Today we were briefed with the Site-Specific project at the Barbican. To prepare for this we were set a task to explore designing a communication within a practice space, more specifically, Archway station. To inspire this, we had to walk around and photograph areas of Archway that interested us. Because my project focuses on neglected communities and abandoned buildings, I was drawn to the closed Archway library by the station. I decided to think about aspects of neglected areas; chipped paint, dirt, dust, rubbish, broken objects. All of these things are the result of human interaction and excessive use, for example in the actual station so many people walk through it every day and that’s why it is dirty. This inspired me to think about neglect in the opposite way if there was no human interaction at all and space was left alone, with no rubbish, no pigment and no movement.
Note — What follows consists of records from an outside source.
DFT results

compound, case, functional, remark, result
InGaZnO4 in a low-density amorphous state at 4.75 g/cm³, "O atom (bonded to 2 In and 2 Zn; 3.33 Å from the defect) at an O vacancy holding one H (charge -1; as H on metal; the missing O was bonded to 2 In and 1 Ga; nearest metals Ga at 1.9 Å, In at 2.0 Å, In at 2.2 Å, Zn at 3.3 Å and Zn at 3.4 Å)", DFT (r2SCAN), "such values missed their lab check; a learned potential made the glass; the structure isn't a minimum in HSE06; metals trap two of the electrons, and in HSE06 such forms are almost never as stable as charge +1", ¹⁷O quadrupole coupling C_Q (eQV_zz/h) 4.18 MHz; asymmetry parameter of the nuclear quadrupole interaction 0.35
gas-phase dissociative ionization e⁻ + AlMe3(SMe2) → AlMe2(SMe2)⁺ + CH3 + 2 e⁻, -, ωB97M-V//ωB97X-D3(BJ), not checked against measurements, 0 K thermochemical threshold energy 8.49 eV
"NH2- and NH-covered beta-phase Si3N4(0001) (6.0 and 6.0 per nm², respectively)", "Hf atom (in C6H18HfN3; bonded to 3 N, and to 2 N of the surface) of the adsorbed product of the step N-Hf(NEtMe)3* + NH3 → N-Hf(NH2)(NEtMe)2* + HNEtMe (earlier: Hf(NEtMe)4 binds at N-H and loses NEtMe as HNEtMe), adsorbed at an areal density of 0.67/nm²", r2SCAN ΔSCF on r2SCAN+rVV10 geometries, not checked against measurements; the product may have lower forms; less sure for a transition metal in a compound, Hf 4f7/2 binding energy minus that of Hf coordinated to 4 N in gas-phase TEMAHf -0.99 eV; initial-state part of the Hf 4f7/2 shift (relative to Hf bonded to 4 N in gaseous Hf(NEtMe)4) -0.24 eV; final-state (screening) part of the Hf 4f7/2 shift (relative to Hf bonded to 4 N in gaseous Hf(NEtMe)4) -0.75 eV
bare Cu(111), "ordered monolayer of the sulfonic acid C18H38O3S (R-SO3H → RSO3* + ½ H2, R = octadecyl), 3.64 molecules per nm², 1 per cell", r2SCAN+rVV10 on rev-vdW-DF2 geometries, not checked against measurements, reaction energy per molecule relative to the uncoated surface and gas-phase molecules (negative = favorable) -2.69 eV; bare-substrate work function 4.95 eV
h-boron nitride, "zinc substituting for boron, with the pure elements as reservoirs", rev-vdW-DF2 with HSE06 band edges, not converged with the cell's size; not checked against measurements, defect formation energy with E_F halfway between the VBM and CBM 6.13 eV; most stable charge state with the Fermi level at midgap -1 e
amorphous In-Ga oxide (In:Ga = 1:1), "O atom (bonded to 1 In and 3 Ga at 1.92 to 2.19 Å), defect-free, quenched sample 1", r2SCAN with semicore states, "such values missed their lab check; a learned potential made the glass; the sign means little, as η is near 1", ¹⁷O quadrupole coupling C_Q (eQV_zz/h) -1.57 MHz
the third transition state in the aqueous cleavage of the Si-Ge bond of Si(GeH3)(OH)2-GeH3 (a cluster model of SiGe) by NH3, "3 further explicit waters, etchant at 1 mol/L, associative path; at this point: H transfer", ωB97M-V/SMD//B3LYP-D4, -, IAO partial charge of the central Si 1.49 e; partial charge on the leaving germanium from intrinsic atomic orbital analysis -0.15 e
gas-phase electron-impact dissociative ionization PbF3 + e⁻ → F⁺ + PbF2 + 2e⁻, -, B2GP-PLYP-D3(BJ)//ωB97X-D3(BJ), not checked against measurements, 0 K thermochemical threshold energy 18.65 eV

Computed values

- GeS, 2D form: HSE06@PBE ionization energy 5.58 eV
- tetragonal As₂HfMg (I4̄2d, No. 122): PET-OMat-S (machine-learned potential) energy of formation -0.49 eV/atom
- trigonal GeSnZr₂ (P3m1, No. 156): DFT (r2SCAN) (remark: doubtful: it includes the strain energy of another functional's geometry) energy of formation 0.01 eV/atom
- Sb₂Se₂Te, 2D form, uniaxial strain of +2.25% in the sheet plane, transverse to the shortest primitive vector: PET-MAD-S 1.6 (machine-learned potential) energy relative to the unstrained cell 2.521 meV/atom, uniaxial stress, positive in tension 1.176 N/m
- monoclinic CoFeNi (P2/m, No. 10), uniaxial strain ∥ [001]: +0.8%: EAM (force field) volume 11.3 Å³/atom
- Ti4O5 (I4/m): DFT (PBE) lattice constant a 6.641 Å, lattice constant c 4.177 Å, density 4.895 g/cm³, mean distance to the nearest neighbour 2.048 Å; vs expt.: a = 6.632, c = 4.156 Å (tetragonal, phase stable below 720 C, X-ray diffraction)
- IrNiCu4Ga4 (P4mm): SevenNet-l3i5 (machine-learned potential) volume 13.3 Å³/atom
- trigonal PtSSe₃V (P3m1, No. 156), +1.6% (0001) biaxial strain: DFT (LDA) density of states within about 0.2 eV of the Fermi level 0.428 states/eV per atom, spin polarisation near the Fermi level 71.59 %, largest spin moment on one atom 1.184 μB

This inspired me to think of the hypothetical idea involving a VR mask suspended outside the back entrance of Archway station, which when you put over your eyes you see a 3D rendering of your surroundings. I would design this to look like a detailed form of Archway, but completely silent and colourless. This would encourage the audience to think about their impact on a space, and to consider the damage, yet life and atmosphere that they bring to their surroundings. This test was really helpful in prompting me to think about my theme in a more expansive way. 



Today I started to explore various starting points for my project, through further research. One of my starting points is exploring Sunderland as a place victim to abandonment. This is because of my sister’s girlfriend, who is from there, who mentioned how rows and rows of houses are left derelict due to housing prices being increased and a lack of local resources such as doctor’s surgeries and shops. I have written a series of questions for her, to conduct an audio recording of her responses to take pieces of text from and apply to imagery. Another starting point is the use of poetry as a text source, such as William Yeats poems about rural Ireland. I am also interested in quantifying population decline in a physical way. I think for now I am going to focus on applying descriptive text, in order to communicate the mood/atmosphere of a location. One idea I had was to look at the maps used in council estates and marking off the buildings left empty and replacing them with other text. This would perhaps be interesting when combined with a variety of materials and layered images.

Questions to ask Jamie-Leigh Broad about Sunderland:

Is migration common in those raised in Sunderland? Why do you think that is?

Name 5 aspects of culture and tradition that you associate with Sunderland.

You mentioned before about abandoned buildings and homes, expand on that. Why are so many homes abandoned?

Describe in one sentence the atmosphere/mood of Sunderland.

Describe in one sentence the atmosphere/mood of Newcastle.

Name one positive aspect of life in Sunderland.

Name one negative aspect of life in Sunderland.


Council housing imagery



6/2/20 - PEER REVIEW

In today’s session, we began developing our project proposals. In order to successfully do this, we carried out two peer review questionaries, explaining our proposal to two different people and seeing if they understood each element. On my sheet, the responses are positive, in terms of the fact that they understand my project well. One area, however, is the intention, where one person wrote: “to show appreciation of culture in Ireland.” I would say that this isn’t totally accurate. My intention is more so to communicate the ways in which life and culture still exist in a dwindling community or rural location.




Today in groups we got together and thought about words we associated with each Part 2 project we had done, and dissected the subject, processes and aims of each brief. We then had to fill out sheets thinking about the positives of each project, and how we could develop them. At this stage, after thinking about what areas that stood out to me in each project, I am definitely leaning towards a project that combines elements of Interact, Self, Portrait and the Moving Body and Film and Moving Image.